At school No. 1, students and teachers have gained media attention for a nationally-recognized marching band and winning this year’s citywide football championship.

At No. 2, students expect up to four hours of homework per school day, and students and teachers have earned considerable media attention. (Hint: Parents have a choice by participating in a lottery.)

If you chose No. 2, pack up the family and move to Arizona or Texas — or get in line Saturday at the D.C. Armory to sign up for BASIS D.C. Public Charter School, which instructs kids in grades 5-12.

BASIS is a for-profit charter school network, the kind of organization that puts schools like Ballou High School (school No. 1) to shame.

BASIS doesn’t intentionally shame traditional public schools. The shaming is a byproduct of its mission to marry 21st century teaching and learning with passion and hard work.

Generally speaking, traditional schools aren’t permitted to encourage hard work, and in many instances are encouraged to lower expectations for their faculty and students.

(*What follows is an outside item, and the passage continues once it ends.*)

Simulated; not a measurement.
{"formula": "CeScCl5", "space_group": "P2_1/m", "property": "band gap", "method": {"name": "HSE06, without phonons or spin–orbit coupling", "program": "dft", "known_error": "We have no test on such magnets, and in our tests on 44 magnetic insulators of 3d metals HSE06 missed the measured gap by 0.7 eV on average."}, "notes": ["The least direct gap is taken within one spin.", "HSE06's band edges were sought on its k-mesh, at points where the ground state's bands lie at or near their edges, and where its own levels pointed to a narrower gap. So a place that symmetry doesn't fix is usually taken from those bands, and is only rough.", "Coordinates of k are in the reciprocal axes of the conventional cell.", "The remaining notes are on the crystal's structure and ground state.", "r²SCAN+U can choose the wrong magnetic order, or give one to a crystal that really has none."], "caution": "The crystal's structure or ground state is in some doubt; see the notes after the results.", "structure": {"cell": {"a": 7.128, "b": 3.931, "c": 12.349, "beta": 90.88}, "sites": [["Ce", "2e", 0.0527, 0.25, 0.3272], ["Sc", "2e", 0.5731, 0.25, 0.8534], ["Cl", "2e", 0.1658, 0.25, 0.5651], ["Cl", "2e", 0.3239, 0.25, 0.0164], ["Cl", "2e", 0.6497, 0.25, 0.2133], ["Cl", "2e", 0.6516, 0.25, 0.645], ["Cl", "2e", 0.9451, 0.25, 0.8415]], "relaxed_in": "r²SCAN+U (U = 1 eV on Ce)", "starting_structure": "a calculated one from the Alexandria database"}, "values": {"band_gap_eV": 0.88, "gap_type": "between opposite spins", "valence_top_at": "near k = (0, 0.3, 0.5)", "conduction_bottom_at": "Γ", "least_direct_gap_eV": 1.02, "least_direct_gap_at": "zone-boundary point k = (0.5, 0, −0.5)", "sizes_of_the_largest_moments_within_atomic_spheres_μB": {"Ce": 1.1, "Sc": 0.39}}, "ground_state": {"method": "r²SCAN+U", "program": "dft", "energy_above_hull_meV_per_atom": 57, "band_gap_eV": 0.4, "magnetic_order": "ferromagnetic", "kind_of_order_is_decided_in_this_method": false}, "notes_on_the_results": {"notes": ["The valence top is in the majority spin, and the conduction bottom in the other.", "The remaining notes are on the crystal's structure and ground state.", "The magnetic order is undecided, since the lowest states are too close to rank with confidence.", "An order of the f orbitals shifts atoms by up to 0.02 Å, which is averaged out in the structure that is given."]}, "run_times": {"this_property": ["HSE06 single point with band energies, 2 runs (14 atoms, 30 k-points, bands at 11 k-points, spin-polarised): 28 to 51 min each on 16 vCPUs (Intel Xeon).", "PBEsol+U single point, 3 runs (14 atoms, 8 k-points, spin-polarised): 22 s to 4.2 min each on 4 vCPUs (Intel Xeon), summing to 5.8 min.", "PBEsol+U search for the lowest filling of the orbitals (14 atoms, 8 k-points, spin-polarised, light settings): 38 s on 4 vCPUs (Intel Xeon).", "Together these used 22 vCPU-hours."]}}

Ballou is the perfect case study.

While the campus was rebuilt a couple of years ago at a cost of $124 million, the majority of its 2016-17 senior class was awarded diplomas they didn’t deserve. A grade-fixing investigation is underway.

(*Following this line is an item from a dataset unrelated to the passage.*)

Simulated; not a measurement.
{"formula": "IrAu3Zn6", "space_group": "P2_1/m", "property": "Mössbauer parameters", "of": {"nucleus": "193Ir"}, "method": {"name": "r²SCAN", "program": "our DFT code", "known_error": "In our tests its isomer shifts missed 7 measured ones by 0.12 mm/s on average, of a range of 2.5, but none was in an alloy."}, "notes": ["The parameters are for atoms at rest. They are calculated with harder PAW data than usual. Velocities are for the γ ray of 73 keV. The splitting has the sign of eQVzz, for the ground level's tabulated quadrupole moment Q of +751 mb (Stone, IAEA, INDC(NDS)-0833, 2021).", "The isomer shift is against Ir metal, from the density at the nucleus by a straight line that is fitted to the measured shifts of 7 sites. So few sites make the known error itself unsure, and five of them are complex ions, which we calculated in salts of our own choice. We have compared this nucleus's splitting with measurement in only one oxide, where they agreed.", "Spin–orbit coupling is left out, which can move the gradients at and beside Ir and Au. In our tests it moved some heavy elements' by next to nothing, and Bi's in Bi₂Se₃ by over half.", "In our repeats, our DFT code's and VASP's largest splittings of this nucleus differed by over a quarter in 8 of 34 crystals.", "Where the asymmetry is near 1, the signs and Vzz's axis say little."], "structure": {"cell": {"a": 8.129, "b": 4.103, "c": 9.086, "beta": 97.51}, "sites": [["Ir", "2e", 0.0469, 0.25, 0.3804], ["Au", "2e", 0.2473, 0.25, 0.0136], ["Au", "2e", 0.4648, 0.25, 0.6025], ["Au", "2e", 0.6551, 0.25, 0.2085], ["Zn", "2e", 0.1467, 0.25, 0.6737], ["Zn", "2e", 0.3406, 0.25, 0.3063], ["Zn", "2e", 0.5462, 0.25, 0.9032], ["Zn", "2e", 0.7744, 0.25, 0.5055], ["Zn", "2e", 0.8694, 0.25, 0.7924], ["Zn", "2e", 0.9449, 0.25, 0.0979]], "relaxed_in": "r²SCAN", "starting_structure": "a calculated one from the Alexandria database"}, "values": {"sites": {"Ir": {"isomer_shift_mm_per_s": -0.74}}}, "ground_state": {"method": "r²SCAN", "program": "our DFT code", "energy_above_hull_meV_per_atom": 47, "magnetic_order": "none"}, "notes_on_the_results": {"notes": ["By Löwdin's projections, Ir's d orbitals hold 8.63 electrons, and dxy + dx²−y² − (dxz + dyz)/2 − dz² is +0.02, with z along the axis of Vzz. These counts move charge from anions to cations, so they compare only between sites with like neighbours, and to about 0.03 electron. A positive imbalance makes Vzz more positive, but uneven p orbitals, which aren't counted, often outweigh it."]}, "run_times": {"this_property": ["Our DFT code, r²SCAN single point with electric field gradients, 2 runs (20 atoms, 800 eV cutoff): 3.5 min (294 k-points) and 6.7 min (616 k-points) on 16 vCPUs (Intel Xeon).", "Our DFT code, r²SCAN single point (20 atoms, 294 k-points): 57 s on 16 vCPUs (Intel Xeon).", "Together these used 3.0 vCPU-hours."]}}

In the meantime, the students, faculty and administrators at the BASIS tuition-free campuses in Arizona were earning accolades in the annual U.S. News & World Report rankings of public high schools.

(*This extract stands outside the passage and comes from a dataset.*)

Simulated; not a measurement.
{"formula": "HgCd2", "space_group": "I4/mmm", "property": "relaxed structure and formation energy", "method": {"name": "r²SCAN", "program": "our DFT code", "known_error": "On alloys and other crystals with few anions or none in our tests, it missed measured formation enthalpies by 0.05 eV per atom and volumes by 1.5% on average. Its competing phases and elements may have used one too. Put on one zero, their energies agreed within 0.13 meV per atom in nine of ten, but about one magnetic run in fifty ended in another state."}, "notes": ["A learned potential took the relaxation's first steps, and DFT finished it. No distortion of lower symmetry was looked for, except any that an order of spins or orbitals brings, so the crystal may be unstable against one.", "The values with spin–orbit coupling rest on a further run, with no atom moved. All the others leave it out. In our tests on six compounds, our DFT code and VASP differed by 0.01 eV per atom on average in the coupling's effect on the formation energy.", "The hull is built from a list of measured and predicted phases of these elements, in the same method. Most of those were relaxed by a learned potential and then loosely by DFT, which in a few left the potential's cell as it was.", "The states at the Fermi level are averaged over about 0.1 eV.", "Our list of phases has no other structure of this formula, so none was compared."], "structure": {"cell": {"a": 3.984, "c": 8.624}, "sites": [["Hg", "2a", 0, 0, 0], ["Cd", "4e", 0, 0, 0.3338]], "relaxed_in": "r²SCAN", "before_relaxation": {"source": "a calculated one from the Materials Project", "space_group": "I4/mmm", "cell": {"a": 4.018, "c": 8.582}, "sites": [["Hg", "2a", 0, 0, 0], ["Cd", "4e", 0, 0, 0.3342]]}}, "values": {"formation_energy_eV_per_atom": -0.003, "energy_above_hull_meV_per_atom": 0, "cohesive_energy_eV_per_atom": 0.87, "band_gap_eV": 0.0, "states_at_fermi_level_per_eV_per_atom": 0.28, "unenhanced_sommerfeld_coefficient_mJ_per_K2_per_mol_of_atoms": 0.67, "density_g_per_cm3": 10.32, "volume_Å3_per_atom": 22.82, "magnetic_order": "none", "formation_energy_with_spin_orbit_eV_per_atom": -0.023, "band_gap_with_spin_orbit_eV": 0.0, "states_at_fermi_level_with_spin_orbit_per_eV_per_atom": 0.28, "dimensions_of_bonding": 3, "is_polar": false, "nearest_neighbours_Å": {"Cd–Cd": 2.87, "Hg–Cd": 2.88}, "neighbours": {"Hg": "10 Cd (2 at 2.88 and 8 at 3.16 Å)", "Cd": "5 Cd (1 at 2.87 and 4 at 3.17 Å) and 5 Hg (1 at 2.88 and 4 at 3.16 Å)"}, "shortest_distances_of_other_pairs_Å": {"Hg–Hg": 3.98}, "lowest_mixture_of_other_formulas": [{"formula": "Hg2Cd5", "space_group": "C2/m", "share_of_atoms": 0.933, "formation_energy_eV_per_atom": -0.001, "structure_is_from": "Alexandria"}, {"formula": "Hg", "share_of_atoms": 0.067}], "energy_above_that_mixture_meV_per_atom": -2}, "notes_on_the_results": {"notes": ["The formation energy is relative to solid Hg and hcp Cd.", "The relaxed crystal is itself among the listed phases, one from the Materials Project, and the Materials Project or the COD lists a sample in its space group.", "No lower state came from starting with parallel spins."]}, "run_times": {"relaxation_and_ground_state": ["Our DFT code, r²SCAN single point, 4 runs (3 atoms): from 5 s (512 k-points, light settings) to 7 s (512 k-points, spin-polarised, light settings) on 4 vCPUs (AMD EPYC), summing to 23 s.", "Our DFT code, r²SCAN relaxation (3 atoms, 600 k-points, 8 steps): 9 s on 4 vCPUs (AMD EPYC).", "Our DFT code, r²SCAN relaxation (3 atoms, 3,200 k-points, 7 steps): 12 s on 16 vCPUs (AMD EPYC).", "Our DFT code, r²SCAN single point with band energies (3 atoms, 600 k-points, bands at 278 k-points): 7 s on 4 vCPUs (AMD EPYC).", "Our DFT code, r²SCAN single point with density of states (3 atoms, 2,025 k-points): 11 s on 4 vCPUs (AMD EPYC).", "Our DFT code, r²SCAN+SOC single point with density of states (3 atoms, 2,025 k-points): 12 s on 16 vCPUs (AMD EPYC).", "Together these used 9.7 vCPU-minutes."]}}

Indeed, it was the first time a school network or district swept the top three spots, four of the top five and five of the top seven.

After coming in at No. 5 in 2013 and earning the No. 2 spot in 2014, 2015 and 2016, BASIS Scottsdale placed No. 1 in 2017. BASIS Tucson North made the top-five list for the past five years and took the No. 2 spot this year. The others were BASIS Oro Valley (No. 3), BASIS Peoria (No. 5) and BASIS Chandler (No. 7).

Said Chandler’s head of school, Stephanie Terrell: “Our students are intense — and oh, so deserving! They are passionate about learning — I know, that’s a ‘network thing,’ but it’s worth mentioning at BASIS Chandler. The expectations are high and our parents support that in every way. Students know that this rankings acknowledgment comes from a combination of their effort, plus limitless encouragement from teachers, administrators, and parents.”

You’ve got to respect the group effort, especially when the powers that be in City Hall seem to develop and fund (and redevelop and re-fund) programs and policies that don’t get students and young adults over the academic hump. It’s gotten to the point that D.C. officials have become the teachers, administrators and parents.

It’s worth noting there is a D.C. public school that tends to rank well nationally: School Without Walls Senior High, which is neither a traditional nor a charter. It’s a magnet school.

What’s ahead for conventional public schooling is anyone’s guess, as the anti-Trump, anti-school choice and pro-status quo factions gear up for the 2018 midterm elections.

But consider the bad rap charter schools got when The Associated Press released its analysis on diversity in charter schools. The headline, “U.S. charter schools put growing numbers in racial isolation,” left no room for discussion, as it essentially blamed charters for school resegregation. The Washington Times published the AP story on Dec. 4.

Most big-city public schools are segregated because of ZIP codes, family legacies and the extracurricular activities lauded by neighborhood schools instead of the comprehensive courses and testing that BASIS schools can take pride in.

Parents and students should no more abandon their neighborhood schools or charter schools because their classmates look like them anymore than they should risk a child’s schooling because it wins a sporting championship.

In the short and long run, it’s the teaching and learning that pay off big time.